To solve the given problem, we will find the minor of the element \( a_{23} \) and the cofactor of the element \( a_{32} \) from the determinant \( \Delta = \begin{vmatrix} 5 & 3 & 8 \\ 2 & 0 & 1 \\ 1 & 2 & 3 \end{vmatrix} \). ### Step 1: Identify the elements The element \( a_{23} \) is located in the 2nd row and 3rd column of the determinant, which is \( 1 \). The element \( a_{32} \) is located in the 3rd row and 2nd column, which is \( 2 \). ### Step 2: Calculate the Minor of \( a_{23} \) To find the minor of \( a_{23} \), we need to eliminate the 2nd row and 3rd column from the determinant. The remaining elements are: \[ \begin{vmatrix} 5 & 3 \\ 1 & 2 \end{vmatrix} \] Now, we calculate this 2x2 determinant: \[ \text{Minor of } a_{23} = (5 \cdot 2) - (3 \cdot 1) = 10 - 3 = 7 \] ### Step 3: Calculate the Cofactor of \( a_{32} \) To find the cofactor of \( a_{32} \), we first calculate the minor of \( a_{32} \) and then apply the sign factor. The minor of \( a_{32} \) is found by eliminating the 3rd row and 2nd column: \[ \begin{vmatrix} 5 & 8 \\ 2 & 3 \end{vmatrix} \] Calculating this 2x2 determinant: \[ \text{Minor of } a_{32} = (5 \cdot 3) - (8 \cdot 2) = 15 - 16 = -1 \] Now, we apply the sign factor for the cofactor.
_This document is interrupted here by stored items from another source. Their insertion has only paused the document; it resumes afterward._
Calculated properties

At the r2SCAN+rVV10 level, Sr2InBi4 in I4/mmm shows a plasma frequency of 5.38 eV, a rms Fermi velocity of 10.5 ×10⁵ m/s, a resistivity times mean free path of 19.2 ×10⁻¹⁶ Ω m², a lowest plasma frequency of 2.66 eV, a highest plasma frequency of 6.31 eV and a resistivity times mean free path along best axis of 14.5 ×10⁻¹⁶ Ω m².
At the r2SCAN+U level, PdNiZnF6 in P-31c shows a shear modulus of 35.0 GPa, a Young's modulus of 94.2 GPa, a Poisson ratio of 0.35, a density of 5.26 g/cm³, a hydrostatic bulk modulus of 98.6 GPa and a universal anisotropy index of 0.98.
According to r2SCAN+rVV10, K3BiSe3 in P213 has a distance to the next valence band of 0.00 eV.
According to r²SCAN, Ti2NbZn in I4/mmm has a volume of 16 Å³/atom.
At the r²SCAN level, Nb2TaScC4 in P2/m shows a unscreened plasma energy of free electrons of 5.31 eV, a least unscreened plasma energy over polarisations of 5.12 eV, a lowest plasmon of 22.35 eV, a sunlight absorbed by an opaque piece of 47 %, a daylight through a 10 nm film of 42 % and a width of hyperbolic range of 0.00 eV.
At the r2SCAN+rVV10 level, Nd3S2Cl5 in P21/c shows a hole mass (at 2° from c) of 5.3 m_e, a hole mass (along b) of 7.0 m_e and a hole mass (at 2° from the normal to the bc plane) of 17 m_e.
At the r2SCAN+U level, MgMnUO6 in P42nm shows an electron mass (in the ab plane) of 5.3 m_e and an electron mass (along c) of 21 m_e.
At the r2SCAN+rVV10 level, TiBa2Se4 in P21/m shows a mean electron effective mass of 1.90 m_e.
According to r2SCAN+rVV10, PdSeI2 in P-1 has a formation energy of -0.2 eV/atom.
According to r²SCAN, Ba2SrNbO6 in C2/m has a volume of 16 Å³/atom.
At the HSE level, FeBi3O7 in P21 shows a computed least direct gap of 1.48 eV.
At the r²SCAN level, Pt3PdFe2 in Fddd shows a mean Bader basin volume (Fe) of 10.2 Å³, a mean Bader basin volume (Pd) of 14.2 Å³ and a mean Bader basin volume (Pt) of 17.3 Å³.
At the r2SCAN+U+rVV10 level, V2O3F3 in Cm shows a shear modulus of 38.6 GPa, a Young's modulus of 95.5 GPa, a Poisson ratio of 0.24, a density of 3.73 g/cm³, a hydrostatic bulk modulus of 37.6 GPa and a universal anisotropy index of 6.1.
According to r2SCAN+rVV10, C5H6N4O in P21 has a distance to the next valence band of 0.00 eV.
At the r²SCAN level, AlCuLa2 in Imm2 shows an absorption of a small sphere in water (400 to 700 nm) of 16 μm²/μm³ and an absorption of a small sphere in water (700 to 1350 nm) of 4.7 μm²/μm³.
At the r²SCAN level, AgPt2Pd in R-3m shows a unscreened plasma energy of free electrons of 6.42 eV, a least unscreened plasma energy over polarisations of 4.03 eV, a plasmonic quality −ε1/ε2 at 633 nm of 0.76, a sunlight absorbed by an opaque piece of 26 %, a daylight through a 10 nm film of 24 % and a width of hyperbolic range of 0.00 eV.
At the r2SCAN+U level, MnInTaO6 in P42nm shows a quadrupole coupling size (In) of 99.2 MHz, a highest NQR line (In) of 16.5 MHz, a field gradient Vzz (Ta) of 8.44 ×10²¹ V/m², a field gradient's asymmetry (Ta) of 0.60, a quadrupole coupling size (Ta) of 647 MHz and a highest NQR line (Ta) of 134 MHz.
According to r²SCAN, Zn2Ru2CaB in P4/mmm has a states at the Fermi level of 0.63 per eV per atom.
According to r²SCAN, hR24-tungsten triboride in R-3m has an electrons per atom (filled shells, W 5d) of 4.7, a band centre from the Fermi level (filled shells, W 5d) of -4.67 eV, an electrons per atom (filled shells, B 2p) of 2.5 and a band centre from the Fermi level (filled shells, B 2p) of -5.55 eV.
According to r²SCAN, Y2Au3ZnAl4 in P-4m2 has a field gradient Vzz (Y) of 4.20 ×10²¹ V/m², a field gradient's asymmetry (Y) of 0.05, a field gradient Vzz (Zn) of -3.69 ×10²¹ V/m², a field gradient's asymmetry (Zn) of 0.00, a quadrupole coupling size (Zn) of 10.9 MHz and a highest NQR line (Zn) of 3.27 MHz.
According to r²SCAN, KNpO11N3 in C2/c has a distance to the next valence band of its spin of 0.00 eV and a distance to the valence top of the other spin of 1.13 eV.
At the HSE level, Mn3Sb(PO4)4 in Cm shows a computed least direct gap of 0.60 eV and a computed band gap with spin-orbit coupling of 0.60 eV.
According to r²SCAN, Ta2Ti2C3 in C2/m has a permittivity at 633 nm (ε1) of 4.4 and a permittivity at 633 nm (ε2) of 21.
According to r2SCAN+rVV10, Tl2RbBr3 in Immm has a field gradient Vzz (Rb) of 0.85 ×10²¹ V/m², a field gradient's asymmetry (Rb) of 0.94, a quadrupole coupling size (Rb) of 2.73 MHz, a highest NQR line (Rb) of 1.55 MHz, a field gradient Vzz (Tl) of 0.56 ×10²¹ V/m² and a field gradient's asymmetry (Tl) of 0.97.
At the r²SCAN level, platinum silicide in I4/mcm shows a states at the Fermi level per eV per atom of its element (Pt 5d) of 0.084 and a states at the Fermi level per eV per atom of its element (Si 3p) of 0.17.
At the r²SCAN level, InZn2Sr4 in R-3m shows a field gradient Vzz (Zn) of -0.40 ×10²¹ V/m², a field gradient's asymmetry (Zn) of 0.00, a quadrupole coupling size (Zn) of 1.17 MHz, a highest NQR line (Zn) of 0.350 MHz, a field gradient Vzz (In) of -0.63 ×10²¹ V/m² and a field gradient's asymmetry (In) of 0.00.
At the r²SCAN level, La2AgC2 in C2/c shows a states at the Fermi level of 0.55 per eV per atom.
At the r2SCAN+rVV10 level, GaIn2Te4 in I-42m shows a states at Fermi level with spin-orbit coupling of 0.32 per eV per atom.
At the r²SCAN level, YCu2Zn2 in P4/nmm shows a colour CIELAB (L*) of 89, a colour CIELAB (a*) of -4, a colour CIELAB (b*) of 24 and a colour CIELAB (C*) of 24.
According to r²SCAN, NdIr2Ge2 in P4/nmm has a mean Bader basin volume (Nd) of 18.5 Å³, a mean Bader basin volume (Ir) of 22.0 Å³ and a mean Bader basin volume (Ge) of 14.4 Å³.
At the r²SCAN level, AlFeCuS4 in P4122 shows a mean Bader charge (Cu) of 0.61 e, a mean Bader charge (Fe) of 1.11 e, a mean Bader charge (Al) of 2.36 e and a mean Bader charge (S) of -1.02 e.
According to r²SCAN, RhNb5 in Cmmm has a mean Bader basin volume (Nb) of 16.6 Å³ and a mean Bader basin volume (Rh) of 20.1 Å³.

The sign factor is given by \( (-1)^{m+n} \), where \( m \) is the row index and \( n \) is the column index. For \( a_{32} \), \( m = 3 \) and \( n = 2 \): \[ (-1)^{3+2} = (-1)^{5} = -1 \] Thus, the cofactor of \( a_{32} \) is: \[ \text{Cofactor of } a_{32} = (-1) \cdot (-1) = 1 \] ### Final Answers (i) The minor of the element \( a_{23} \) is \( 7 \). (ii) The cofactor of the element \( a_{32} \) is \( 1 \).